Requirements for English Teachers in Middle East & Africa | Teach & Live abroad!

Requirements for English Teachers in Middle East & Africa | Teach & Live abroad!

No matter where in the world you intend to teach after completing your TEFL course, there will be certain requirements that you will need to meet in order to work as an English teacher. These requirements may involve qualifications, visa regulations, experience or whether you are a native or non-native English speaker. Countries in the Middle East/North Africa region differ somewhat in what is required of English teachers wanting to work there. This infographic aims to highlight the main requirements for some of the countries in the region.

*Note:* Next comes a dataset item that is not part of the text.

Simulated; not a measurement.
{"material": "amorphous SiO₂/largely crystalline HfO₂ with an oxide layer of 75% Na and 25% Mo", "family": "dipole layers between amorphous silica and largely crystalline hafnia", "design": {"dopant": "Na", "codopant": "Mo", "share": 25}, "added_cations_1e14_per_cm2": {"Mo": 1.81, "Na": 5.44}, "method": "Learned potentials made this structure. NEP89 quenched the two films, and PET-MAD relaxed them, and then, with every mass set to 25 u, melted the middle of the stack at 5000 K, held it at 3200 K for 4.5 ps, cooled it to 1400 K in 9 ps and then to 100 K, and relaxed it. r²SCAN at 500 eV (PAW, Γ point, dipole correction) then relaxed it for up to 12 steps, towards 0.12 eV/Å. Atoms tagged 0 stayed where the potentials put them, and those tagged 2 moved as one body. The undoped stacks' and crystalline oxides' values were calculated beforehand in the DFT code, with the same PAW files. A threshold shift is the vacuum step of a blank, which is the same stack with a layer of HfO₂, less this stack's.", "check_against_measurements": "This method missed its check: for six elements, differences between mean shifts were 0.32 V off, where 0.25 was allowed and predicting no change gives 0.44. That supports a large change's direction, and not its size. The other quantities are unchecked. No measured shift was compared for Mo. No measured shift was compared for Na.", "limits": "There is no silicon channel, gate metal or fixed charge, and the layer was put at the interface by hand. The potentials have no explicit long-range electrostatics. PET-MAD's energies favour large dipoles more than r²SCAN's do, so it probably exaggerates differences between layers. The slab's free faces can set its gap. The melt's height is fixed by an assumed volume for each oxide, which the added thickness mostly repeats.", "note": "This is one small glass. Its step scatters from glass to glass by 0.6 to 1.2 V, depending on the layer, so only the mean of many is a prediction. A state's shares are as the DFT code divides it among the atoms, and another division would give other shares.", "zero_of_the_shifts": "The blank only adds HfO₂ to HfO₂, which should shift nothing, yet its vacuum step lies 0.26 ± 0.05 V from that of the stack with no layer, for an unknown cause. So the zero of these shifts is unsure by about that much, and those from the blank were mostly more negative than the measured ones.", "threshold_shift_of_all_cells_V": {"mean": -1.388, "standard_error": 0.07, "cells": 127, "mean_from_the_stack_with_no_layer": -1.122}, "r2SCAN": {"vacuum_step_hafnia_less_silica_eV": -0.916, "slab_gap_eV": 2.515, "highest_filled_state_shares": {"Si": 0.0, "O": 0.94, "Hf": 0.06, "Na": 0.0, "Mo": 0.0}, "lowest_empty_state_shares": {"Si": 0.01, "O": 0.41, "Hf": 0.02, "Na": 0.01, "Mo": 0.56}, "threshold_shift_V": -0.244, "largest_force_left_eV_per_angstrom": 0.102, "dopants": {"Mo": {"effective_coordination_number": 4.4, "oxygen_bond_angstrom": 1.817, "share_of_its_oxygens_on_Si": 0.11, "share_of_its_oxygens_on_Hf": 0.78}, "Na": {"effective_coordination_number": 3.94, "oxygen_bond_angstrom": 2.305, "share_of_its_oxygens_on_Si": 0.48, "share_of_its_oxygens_on_Hf": 0.67}}, "Si_O_Si_bridges": 43, "oxygens_on_one_Si": 10, "O_O_bonds": 0}, "structure_from_the_learned_potentials": {"cell_angstrom": [10.5, 10.5, 29.0], "elements": "Si Si O O Si O Si O Si Si O O O O O O Si O O Si O O Si O O O O O Si O O O O Si O O Si Si O O Si O Si Si O O Si Si O O O O O O Si O O O O O O O Si O O Si O Si Si O O Si O O O O O O Hf O Hf O O O Hf O O O O O O O Hf O O Hf O O O Hf O Hf Hf Hf Hf O Hf O Hf Hf O Hf O O O O O Hf O O Hf Hf O O Hf Hf O O O O O O O O O Hf Hf O O O Hf O Hf Hf Na Mo O O Mo O O Na O Na O O Na O Na O Na", "tags": "01010000111000011101111001001111111001100001110001010110001110011110111022211112211121111122122211112122122121122121211221212111121112221121111211111111111111111", "positions_angstrom": [[4.026, 0.804, 6.096], [5.968, 6.714, 16.747], [7.85, 9.579, 5.25], [7.938, 6.121, 10.096], [6.425, 9.243, 6.008], [7.815, 1.216, 8.464], [9.622, 6.257, 5.926], [5.628, 2.714, 8.744], [4.499, 8.024, 11.592], [2.504, 2.735, 10.74], [1.569, 5.698, 11.56], [0.784, 2.546, 5.405], [5.471, 4.987, 5.457], [0.204, 5.222, 5.225], [9.85, 6.064, 7.544], [6.009, 8.428, 11.13], [7.173, 2.483, 9.226], [2.096, 9.809, 9.382], [6.724, 6.075, 7.518], [7.089, 5.36, 8.946], [10.372, 4.544, 9.729], [7.427, 2.167, 10.804], [0.346, 4.67, 11.269], [9.876, 7.841, 5.578], [8.093, 5.905, 5.416], [5.38, 3.946, 13.059], [2.8, 4.302, 5.345], [1.184, 4.244, 7.418], [8.216, 6.214, 11.716], [0.639, 2.872, 19.628], [3.376, 3.929, 10.049], [2.107, 1.857, 9.44], [3.259, 4.661, 17.477], [4.647, 4.01, 9.043], [5.648, 5.111, 9.662], [3.598, 0.368, 7.63], [8.024, 10.09, 8.374], [2.074, 6.831, 10.472], [4.52, 7.212, 13.004], [4.524, 2.376, 5.94], [1.084, 0.961, 5.709], [5.212, 10.276, 5.624], [9.383, 9.387, 5.82], [7.556, 8.95, 11.23], [9.522, 5.182, 12.078], [1.332, 0.262, 11.777], [1.238, 4.073, 5.806], [2.177, 0.593, 8.418], [4.113, 4.438, 7.597], [3.514, 2.182, 11.869], [6.049, 7.687, 5.609], [3.679, 7.066, 10.521], [2.629, 0.649, 5.228], [8.164, 9.377, 9.79], [7.386, 1.372, 12.278], [6.734, 9.429, 7.61], [9.28, 9.691, 7.425], [1.032, 0.646, 7.296], [7.832, 3.9, 8.748], [1.093, 3.219, 11.512], [1.553, 6.359, 9.014], [10.432, 10.447, 5.127], [4.257, 4.004, 6.04], [7.721, 10.288, 12.098], [7.09, 5.824, 12.766], [2.044, 9.611, 11.003], [1.338, 8.133, 11.087], [0.467, 5.274, 8.438], [4.713, 2.503, 12.949], [8.519, 7.811, 11.871], [3.561, 9.366, 11.68], [6.55, 6.152, 5.923], [5.369, 9.864, 23.061], [7.835, 8.445, 21.718], [2.819, 9.988, 23.174], [6.114, 8.23, 17.535], [5.511, 3.573, 16.076], [10.472, 1.121, 21.164], [9.864, 5.573, 16.216], [10.342, 10.016, 23.217], [9.671, 1.441, 22.864], [3.133, 8.326, 17.473], [0.132, 8.294, 21.216], [4.571, 6.633, 15.91], [9.438, 4.779, 22.731], [1.244, 6.334, 15.895], [6.19, 10.189, 19.451], [8.813, 6.717, 20.175], [5.3, 5.115, 21.044], [0.169, 4.874, 21.144], [2.93, 6.645, 23.102], [7.859, 4.593, 21.547], [10.128, 1.033, 19.049], [0.434, 3.104, 23.011], [8.304, 6.471, 23.192], [6.59, 10.049, 21.491], [8.417, 3.805, 18.823], [6.041, 1.178, 17.33], [0.386, 9.883, 14.654], [1.842, 3.048, 17.968], [5.399, 1.389, 21.255], [4.526, 8.544, 18.952], [4.074, 8.327, 22.612], [1.764, 3.1, 21.485], [7.287, 10.194, 17.709], [2.587, 8.354, 21.198], [1.475, 10.051, 21.568], [0.735, 1.406, 17.486], [4.126, 1.141, 22.865], [7.247, 3.093, 17.397], [1.879, 3.169, 15.81], [9.496, 8.12, 22.769], [0.244, 6.531, 23.073], [3.862, 6.609, 19.172], [2.664, 4.892, 21.258], [8.652, 3.941, 15.989], [5.652, 1.831, 23.873], [4.635, 4.728, 19.122], [3.341, 3.038, 19.554], [8.521, 3.051, 23.573], [6.8, 6.419, 21.675], [9.728, 5.072, 19.31], [7.91, 0.961, 22.143], [1.092, 6.722, 19.279], [4.193, 5.028, 22.766], [5.457, 5.806, 14.095], [3.644, 10.292, 19.186], [9.556, 7.255, 14.855], [8.788, 9.762, 19.031], [3.35, 3.105, 22.936], [0.818, 9.927, 19.494], [5.922, 3.15, 18.981], [0.47, 4.618, 17.688], [5.422, 6.857, 23.049], [2.604, 1.236, 21.344], [1.557, 6.555, 21.504], [4.714, 1.459, 18.977], [5.326, 8.231, 20.924], [5.882, 4.384, 23.553], [6.946, 6.357, 15.481], [2.361, 6.553, 17.548], [6.098, 5.568, 17.916], [10.011, 8.138, 19.189], [6.711, 2.898, 22.633], [2.281, 6.572, 13.909], [3.708, 3.347, 15.694], [8.307, 9.643, 15.941], [5.839, 1.378, 12.738], [9.874, 8.837, 15.598], [8.503, 1.986, 13.212], [3.938, 2.05, 14.342], [2.362, 0.509, 13.665], [0.185, 8.729, 17.178], [7.903, 3.971, 13.803], [3.576, 2.022, 17.266], [3.594, 4.763, 14.607], [10.055, 1.378, 11.639], [8.502, 1.415, 17.707], [9.824, 1.883, 15.523], [9.287, 6.593, 17.758], [2.111, 10.202, 17.505]]}, "structure_after_r2SCAN": {"cell_angstrom": [10.5, 10.5, 29.0], "elements": "Si Si O O Si O Si O Si Si O O O O O O Si O O Si O O Si O O O O O Si O O O O Si O O Si Si O O Si O Si Si O O Si Si O O O O O O Si O O O O O O O Si O O Si O Si Si O O Si O O O O O O Hf O Hf O O O Hf O O O O O O O Hf O O Hf O O O Hf O Hf Hf Hf Hf O Hf O Hf Hf O Hf O O O O O Hf O O Hf Hf O O Hf Hf O O O O O O O O O Hf Hf O O O Hf O Hf Hf Na Mo O O Mo O O Na O Na O O Na O Na O Na", "tags": "01010000111000011101111001001111111001100001110001010110001110011110111022211112211121111122122211112122122121122121211221212111121112221121111211111111111111111", "positions_angstrom": [[4.026, 0.804, 6.096], [5.571, 7.135, 16.474], [7.85, 9.579, 5.25], [7.983, 6.093, 10.063], [6.425, 9.243, 6.008], [7.815, 1.216, 8.464], [9.622, 6.257, 5.926], [5.628, 2.714, 8.744], [4.607, 7.944, 11.326], [2.536, 2.733, 10.696], [1.59, 5.695, 11.501], [0.784, 2.546, 5.405], [5.471, 4.987, 5.457], [0.204, 5.222, 5.225], [9.85, 6.064, 7.544], [6.134, 8.24, 10.85], [7.144, 2.447, 9.248], [2.04, 9.82, 9.384], [6.724, 6.075, 7.518], [7.102, 5.335, 8.939], [10.421, 4.492, 9.72], [7.216, 2.058, 10.827], [0.396, 4.631, 11.258], [9.876, 7.841, 5.578], [8.093, 5.905, 5.416], [5.359, 3.95, 12.961], [2.8, 4.302, 5.345], [1.184, 4.244, 7.418], [8.273, 6.211, 11.674], [-0.013, 3.309, 19.202], [3.346, 3.969, 10.004], [2.102, 1.868, 9.408], [2.6, 5.133, 17.036], [4.65, 4.013, 9.042], [5.666, 5.099, 9.664], [3.598, 0.368, 7.63], [8.024, 10.09, 8.374], [2.115, 6.821, 10.427], [4.582, 7.177, 12.736], [4.524, 2.376, 5.94], [1.084, 0.961, 5.709], [5.212, 10.276, 5.624], [9.383, 9.387, 5.82], [7.592, 8.883, 11.152], [9.552, 5.151, 12.053], [1.607, 0.218, 11.903], [1.238, 4.073, 5.806], [2.177, 0.593, 8.418], [4.113, 4.438, 7.597], [3.668, 2.135, 11.666], [6.049, 7.687, 5.609], [3.716, 7.017, 10.292], [2.629, 0.649, 5.228], [8.262, 9.444, 9.801], [7.263, 1.254, 12.281], [6.734, 9.429, 7.61], [9.28, 9.691, 7.425], [1.032, 0.646, 7.296], [7.836, 3.862, 8.802], [1.16, 3.194, 11.536], [1.492, 6.415, 8.993], [10.432, 10.447, 5.127], [4.257, 4.004, 6.04], [7.533, 10.154, 12.135], [7.15, 5.881, 12.756], [2.23, 9.614, 10.995], [1.53, 8.134, 11.18], [0.467, 5.274, 8.438], [4.662, 2.516, 12.895], [8.627, 7.798, 11.767], [3.819, 9.368, 11.379], [6.55, 6.152, 5.923], [4.542, 10.303, 22.671], [7.008, 8.883, 21.328], [1.993, 10.426, 22.784], [5.509, 8.696, 17.152], [5.01, 4.166, 15.759], [9.637, 1.608, 20.76], [9.044, 6.048, 15.768], [9.516, 10.454, 22.827], [8.844, 1.88, 22.474], [2.44, 8.622, 16.956], [-0.698, 8.747, 20.828], [4.356, 6.951, 15.429], [8.611, 5.217, 22.342], [0.528, 6.709, 15.489], [5.492, 10.678, 19.056], [8.029, 7.115, 19.794], [4.485, 5.528, 20.664], [-0.648, 5.279, 20.758], [2.104, 7.084, 22.712], [7.032, 5.032, 21.158], [9.441, 1.501, 18.634], [-0.392, 3.543, 22.621], [7.477, 6.909, 22.802], [5.764, 10.488, 21.101], [7.807, 4.058, 18.485], [5.403, 1.619, 16.927], [-0.17, 10.415, 14.364], [1.201, 3.496, 17.555], [4.572, 1.827, 20.866], [3.799, 8.906, 18.476], [3.247, 8.766, 22.223], [0.937, 3.539, 21.095], [6.61, 10.611, 17.311], [1.76, 8.793, 20.808], [0.649, 10.489, 21.178], [0.136, 1.841, 17.095], [3.299, 1.58, 22.475], [6.629, 3.432, 17.009], [1.371, 3.606, 15.333], [8.669, 8.558, 22.379], [-0.583, 6.969, 22.683], [3.042, 7.023, 18.809], [1.838, 5.331, 20.868], [8.053, 4.263, 15.615], [4.825, 2.27, 23.483], [3.947, 5.178, 18.713], [2.661, 3.486, 19.138], [7.695, 3.489, 23.183], [5.973, 6.858, 21.285], [9.003, 5.472, 18.901], [7.083, 1.399, 21.753], [0.297, 7.149, 18.951], [3.367, 5.467, 22.377], [5.366, 5.819, 13.97], [2.968, 10.676, 18.678], [8.983, 7.786, 14.462], [8.063, 10.198, 18.66], [2.523, 3.544, 22.546], [0.079, 10.393, 19.12], [5.239, 3.589, 18.556], [-0.196, 5.072, 17.288], [4.596, 7.296, 22.659], [1.777, 1.675, 20.954], [0.731, 6.993, 21.114], [4.048, 1.884, 18.593], [4.498, 8.692, 20.508], [5.055, 4.822, 23.163], [6.781, 6.661, 15.454], [1.504, 6.907, 17.224], [5.484, 6.164, 17.782], [9.196, 8.544, 18.823], [5.884, 3.336, 22.244], [2.114, 6.968, 13.783], [3.167, 3.739, 15.302], [7.636, 10.063, 15.537], [5.786, 1.36, 12.951], [9.242, 9.344, 15.223], [8.43, 1.883, 13.14], [3.645, 2.291, 14.186], [2.213, 0.518, 13.959], [-0.523, 9.129, 16.829], [7.72, 3.873, 13.357], [2.974, 2.475, 16.876], [3.259, 5.036, 14.093], [10.186, 1.048, 12.099], [7.893, 1.769, 17.226], [9.334, 2.221, 15.235], [8.598, 6.996, 17.414], [1.351, 10.509, 17.192]]}, "run_times": ["melt and quench of 2 cells with the learned potential PET-MAD, 64 runs (161 atoms): 1,928 to 7,036 s each on 4 vCPUs (AMD EPYC, Intel Xeon).", "r²SCAN relaxation, 127 runs (161 atoms): 103 to 718 s each on 16 vCPUs (AMD EPYC, Intel Xeon).", "HSE06 single point, 4 runs (161 atoms): 745 to 790 s each on 16 vCPUs (AMD EPYC, Intel Xeon)."]}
0.8143], ["Si", 0.6851, 0.3628, 0.7476], ["Si", 0.9133, 0.8813, 0.8641], ["Si", 0.4628, 0.8825, 0.8468], ["O", 0.755, 0.246, 0.4352], ["N", 0.7702, 0.25, 0.7102], ["Si", 0.4538, 0.1964, 0.4958], ["O", 0.0936, 0.9281, 0.6985], ["N", 0.7218, 0.5274, 0.7276], ["Si", 0.0676, 0.4385, 0.5903], ["O", 0.9465, 0.3397, 0.5699], ["N", 0.2489, 0.7733, 0.9107], ["Si", 0.6983, 0.7058, 0.5599], ["N", 0.0192, 0.1442, 0.5117], ["O", 0.0181, 0.1202, 0.752], ["N", 0.8574, 0.4557, 0.8687], ["N", 0.8545, 0.4424, 0.9671], ["Si", 0.8121, 0.0978, 0.9375], ["O", 0.8012, 0.9091, 0.829], ["N", 0.0313, 0.8376, 0.9725], ["Si", 0.297, 0.6171, 0.9341], ["Si", 0.4208, 0.0134, 0.6918], ["Si", 0.1264, 0.1913, 0.9346], ["Si", 0.2691, 0.5016, 0.8549], ["Si", 0.3133, 0.9434, 0.9194], ["N", 0.2375, 0.2494, 0.9736], ["Si", 0.6767, 0.9962, 0.513], ["O", 0.7026, 0.8457, 0.5321], ["O", 0.8579, 0.6811, 0.5719], ["O", 0.2342, 0.9154, 0.7669], ["Si", 0.8442, 0.6402, 0.7498], ["O", 0.2335, 0.7455, 0.4386], ["O", 0.8219, 0.3735, 0.5022], ["Si", 0.4658, 0.7574, 0.6306], ["O", 0.0694, 0.8815, 0.8455], ["N", 0.0189, 0.7476, 0.6354], ["N", 0.2866, 0.1249, 0.7138], ["N", 0.4744, 0.2454, 0.575], ["Si", 0.9524, 0.5942, 0.8512], ["N", 0.1837, 0.0557, 0.9123], ["O", 0.9482, 0.6475, 0.44], ["N", 0.4613, 0.9645, 0.8912], ["Si", 0.0146, 0.7323, 0.5807], ["N", 0.4561, 0.1609, 0.4412], ["O", 0.6127, 0.3969, 0.6588], ["Si", 0.3009, 0.6368, 0.5601]]}, "definitions": "The barrier for holes is the channel's valence edge less the insulator's, and that for electrons is the insulator's conduction edge less the channel's. By our own rule, the glass's valence edge passes over one filled level for every 20 anions, which in oxides usually puts it 0.2 to 0.7 eV under the highest, and with nitrogen can put it further. Its conduction edge passes over up to as many empty levels that are spread over fewer than ten atoms.", "run_times": ["r²SCAN and HSE06 on the channel's crystal in our DFT code (8 atoms): 9 s on 16 vCPUs (AMD EPYC).", "melt, quench and vibrations of the glass with PET-MAD, 6 runs (125 atoms): 1,807 to 3,124 s each on 4 vCPUs (AMD EPYC).", "r²SCAN relaxation of the glass in our DFT code, 5 runs (125 atoms): 89 to 434 s each on 16 vCPUs (AMD EPYC).", "levels of the glass in our DFT code, once with HSE06 and twice with dielectric-dependent PBE0, 5 runs (125 atoms): 281 to 481 s each on 16 vCPUs (AMD EPYC, Intel Xeon).", "r²SCAN relaxation of the glass in our DFT code, with no result: 279 s on 16 vCPUs (AMD EPYC).", "melt and quench of the insulator on the channel with PET-MAD, 10 runs (250 atoms): 589 to 2,887 s each on 16 vCPUs (AMD EPYC, Intel Xeon).", "r²SCAN relaxation of the stack in our DFT code, 10 runs (250 atoms): 67 to 218 s each on 16 vCPUs (AMD EPYC, Intel Xeon)."]}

A TEFL certificate of at least 120 hours is generally a minimum requirement for the countries on our list and you’ll need a degree if you are planning to work in Saudi Arabia, Egypt, the United Arab Emirates, Morocco, Oman and Bahrain, but not if you want to work in Jordan or Qatar. Most countries require teachers to have a work visa applied for before or after arrival. In Egypt a tourist visa can be converted to a work visa after arriving in the country.

As with the majority of countries around the world, no previous teaching experience is necessary for jobs in Egypt, Jordan or Morocco. However, Saudi Arabia, Qatar and the United Arab Emirates do require at least two years previous teaching experience and some experience is preferred in Bahrain. But the UAE and Saudi Arabia do offer some of the best salaries for English teachers in the TEFL industry.

Jobs in most countries on the list are open to fluent non-native speakers of English however Saudi Arabia and the United Arab Emirates prefer English teachers to be native speakers. Oman’s employment visa regulations mean that you need to be between the ages of 21 and 60 to be able to work there and anyone wishing to work in the United Arab Emirates will need to have an HIV test and criminal background check before being allowed to work there as an English teacher.